Wang, Chunmin, Wang, Jin, Park, Chul B., Kim, Young-Wook
Journal of materials science 2007 v.42 no.8 pp. 2854-2861
burning, cell walls, ceramics, foaming, foams, mechanical properties, polyolefin, pyrolysis, siloxanes, temperature, thermodynamics, viscosity
A novel processing route for fabricating cellular and microcellular ceramics with controllable open-cell content has been developed. The proposed strategy for producing cellular and microcellular ceramics involves: (i) development of desired foamable polysiloxane–polyolefin blends by using a compounder element, in which the polyolefin phase is uniformly dispersed in the polysiloxane matrix, (ii) foaming the obtained blends by implementing the thermodynamic instability principle to produce a cellular or microcellular ceramic precursor structure, and (iii) completing the organic–inorganic transition without sacrificing the obtained cellular or microcellular structure and inducing open-channels in the cell walls by burning out the sacrificial dispersed polyolefin phase at elevated temperatures.
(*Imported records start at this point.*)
Task: estimate the ML-r2SCAN+rVV10 result for amorphous Ga35Sn33Al17Zn15 oxide (remark: a learned potential made the glass).
Answer: Young's modulus 126 GPa

Q: What does ML-DFT (r2SCAN) give for Mn5Se6O16 (#147) (at 300 K)?
A: The phonon thermal conductivity of the isotopically pure crystal is 1.41 W/(m K).

Q: What does ML-DFT (r2SCAN) give for Y4RhGa3 (Pmm2)?
A: The free-carrier plasma frequency is 2.85 eV.

Q: What does ML-r2SCAN+rVV10 give for double-layer GdHI2 (remark: this method failed a lab check)?
A: The interfacial work of separation is 0.224 J/m².

Q: What does ML-DFT (r2SCAN) give for Si2BSb (#5)?
A: The estimated band gap E_g is 0.00 eV.

Task: estimate the ML-DFT (r2SCAN) result for Na4TlIn3O8 (#166).
Answer: ΔE_f -1.69 eV/atom

Q: What does ML-r2SCAN+rVV10 give for amorphous Hf37Al32Si31 oxide (remark: a learned potential made the glass)?
A: The mass per unit volume is 5.34 g/cm^3.

Q: What does ML-DFT (r2SCAN) give for MgClF5 (P-1)?
A: The conduction-band effective mass is 2.8 m₀.

Task: estimate the ML-hybrid DFT (HSE06) result for Mn2CoSnS4 (#31).
Answer: estimated band gap E_g 1.90 eV

Task: estimate the ML-DFT (r2SCAN) result for a CoRh/amorphous SiO2 gate stack (remark: a learned potential made the glass; this method failed a lab check).
Answer: effective workfunction Φ_eff 4.57 eV

Q: What does ML-r2SCAN+rVV10 with HSE06 band edges give for the tetragonal MoSi2(110)/cubic KH(100) interface (remark: this method failed a lab check)?
A: The n-type barrier height is 1.38 eV.

Q: What does ML-r2SCAN and HSE06 give for SrCr2Se4 (Pmmn)?
A: The clamped-ion dielectric permittivity ε(∞) is 7.49.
cubic cesium potassium molybdenum chloride Cs<sub>2</sub>KMoCl<sub>6</sub> [Fm-3m, No. 225] | ML-r²SCAN+U+rVV10 shifted to the HSE06 gap | direct absorption at 589 nm: 0.0 per μm
Cs3OF [P63/mmc] | ML-r²SCAN+rVV10 shifted to the HSE06 gap | direct absorption at 589 nm: 0.0 per μm
O12H14ClCuN2 [P-1] | ML-r²SCAN+rVV10 shifted to the HSE06 gap | direct absorption at 589 nm: 0.0 per μm
triclinic N<sub>13</sub>H<sub>22</sub>SSi<sub>2</sub> [P-1, No. 2] | ML-r²SCAN+rVV10 shifted to the HSE06 gap | direct absorption at 589 nm: 0.0 per μm
orthorhombic rubidium lead chloride Rb<sub>2</sub>PbCl<sub>4</sub> [C222<sub>1</sub>, No. 20] | ML-r²SCAN+rVV10 shifted to the HSE06 gap | direct absorption at 589 nm: 0.0 per μm
cubic silver chromate [Fd-3m, No. 227] | ML-r²SCAN shifted to the HSE06 gap | direct absorption at 589 nm: 0.1 per μm
tetragonal YGd(PO<sub>4</sub>)<sub>2</sub> [I-4m2, No. 119] | ML-r²SCAN shifted to the HSE06 gap | direct absorption at 589 nm: 0.0 per μm
C10H5BrO3 [P-1] | ML-r²SCAN+rVV10 shifted to the HSE06 gap | direct absorption at 589 nm: 0.0 per μm
orthorhombic Ba<sub>2</sub>Ca<sub>2</sub>SnPbO<sub>8</sub> [Cmm2, No. 35] | ML-r²SCAN shifted to the HSE06 gap | direct absorption at 589 nm: 0.0 per μm
orthorhombic yttrium molybdenum oxide Y<sub>3</sub>MoO<sub>7</sub> [C222<sub>1</sub>, No. 20] | ML-r²SCAN shifted to the HSE06 gap | direct absorption at 589 nm: 0.4 per μm
tetragonal Al<sub>2</sub>SbAsSe<sub>3</sub>S<sub>3</sub> [P-42m, No. 111] | ML-r²SCAN+rVV10 shifted to the HSE06 gap | direct absorption at 589 nm: 2.8 per μm
Sn2GePtSe4 [P212121] | ML-r²SCAN+rVV10 shifted to the HSE06 gap | direct absorption at 589 nm: 40.5 per μm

Surrogate-model predictions for known or invented materials:

1. tetragonal Ni<sub>9</sub>Pt<sub>2</sub>Sb (P4/mmm, tetragonal): ML-DFT (r2SCAN) σ<sub>abs</sub>/V for a small spherical nanoparticle in water at λ = 700–1350 nm 3.4 μm²/μm³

compound; symmetry; functional; vibrational contribution to the free energy at 200 K [meV per atom]
Sr2Si3O8; P2_1, #4; ML-r2SCAN meta-GGA; 76
Sm(SO4)Cl; P21/c; ML-r2SCAN meta-GGA; 67
Cd6Ga3Ag3Te2S17; I-42m; ML-r2SCAN+rVV10; 6
Ni2Al2O7; C2/m, #12; ML-r2SCAN meta-GGA; 78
# Neural-network predictions for possibly hypothetical materials (not simulated directly)

compound & space group & functional & bulk modulus [GPa] \\
\hline
tetragonal CsP$_3$Zn$_4$ & P4/mmm & ML-r2SCAN+rVV10 & 46.1 \\
rhombohedral Pd$_6$SrTa & R$\bar{3}$m & ML-r2SCAN & 129 \\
HfTi2Al3 (Cm) by ML-r²SCAN → unscreened plasma energy of free electrons 2.71 eV
FePYb (P-6m2, no. 187) by ML-r²SCAN → unscreened plasma energy of free electrons 2.08 eV
H₂Li₂Pd (I4/mmm, no. 139) by ML-r²SCAN → unscreened plasma energy of free electrons 3.38 eV
BaFeMg₂NiSr₃ (Imm2, no. 44) by ML-r²SCAN → unscreened plasma energy of free electrons 2.16 eV
Ba₂Ge₃Pd₄Sn (P-4m2, no. 115) by ML-r²SCAN → unscreened plasma energy of free electrons 4.37 eV
CaNiSn₄ (Pmma, no. 51) by ML-r²SCAN → unscreened plasma energy of free electrons 4.45 eV
Pd₃SrZn (Imma, no. 74) by ML-r²SCAN → unscreened plasma energy of free electrons 3.88 eV
Ga₂NiRu₃ (R-3m, no. 166) by ML-r²SCAN → unscreened plasma energy of free electrons 4.36 eV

By controlling the viscosity of the dispersed polyolefin phase, the polyolefin concentration and compounding parameters, the polysiloxane–polyolefin blend morphology can be varied. Furthermore, plus a deliberate control of foaming and pyrolyzing parameters, the foam morphology and open-cell content of produced cellular and microcellular ceramics can be adjusted. In this paper, the technique to get a desired cellular and microcellular ceramic precursor structure is demonstrated. The deliberate pyrolysis technique to complete the organic–inorganic transition and the mechanical properties of the obtained microcellular ceramics will be discussed in another paper.